Thanks. I spent some time yesterday looking at this, with an encrypted disk test case and
could only measure 0.6% and 0.5% for total overhead of decrypt and encrypt respectively.
As for the design of an abstraction: I imagine we could introduce a
host/aes.h API that implements some building blocks that the TCG helper
implementation could use.
Indeed. I was considering interfaces like
/* Perform SubBytes + ShiftRows on state. */
Int128 aesenc_SB_SR(Int128 state);
/* Perform MixColumns on state. */
Int128 aesenc_MC(Int128 state);
/* Perform SubBytes + ShiftRows + MixColumns on state. */
Int128 aesenc_SB_SR_MC(Int128 state);
/* Perform SubBytes + ShiftRows + MixColumns + AddRoundKey. */
Int128 aesenc_SB_SR_MC_AK(Int128 state, Int128 roundkey);
and so forth for aesdec as well.
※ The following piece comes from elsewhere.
First-principles data

Q: What does rev-vdW-DF2 give for Al at the Ge position (site 1 of 2) in monoclinic ordered Ge0.75Si0.25O2 (C2/m) (site fraction 1/9) (remark: doubtful: it includes the strain energy of another functional's geometry)?
A: The ΔE_sub is -2.5 eV.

First-principles data

Mo3MnAl2 in P4mm, (110) surface plane, 8.7 Å film by DFT-PBE (remark: doubtful) → density of states within about 0.2 eV of the Fermi energy 0.703 states/eV per atom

All but aesenc_MC should be implementable on x86 and
Power7, and all of them on aarch64.
I suppose it really depends on whether there is a third host
architecture that could make use of this, and how its AES instructions
map onto the primitive AES ops above.
There is Power6 (v{,n}cipher{,last}) and RISC-V Zkn (aes64{es,esm,ds,dsm,im})
I got hung up yesterday was understanding the different endian requirements of
x86 vs Power.
ppc64:
asm("lxvd2x 32,0,%1;"
"lxvd2x 33,0,%2;"
"vcipher 0,0,1;"
"stxvd2x 32,0,%0"
: : "r"(o), "r"(i), "r"(k), : "memory", "v0", "v1", "v2");
ppc64le:
unsigned char le[16] = {8,9,10,11,12,13,14,15,0,1,2,3,4,5,6,7};
asm("lxvd2x 32,0,%1;"
"lxvd2x 33,0,%2;"
"lxvd2x 34,0,%3;"
"vperm 0,0,0,2;"
"vperm 1,1,1,2;"
"vcipher 0,0,1;"
"vperm 0,0,0,2;"
"stxvd2x 32,0,%0"
: : "r"(o), "r"(i), "r"(k), "r"(le) : "memory", "v0", "v1", "v2");
There are also differences in their AES_Te* based C routines as well, which made me wonder
if we are handling host endianness differences correctly in emulation right now. I think
I should most definitely add some generic-ish tests for this...
r~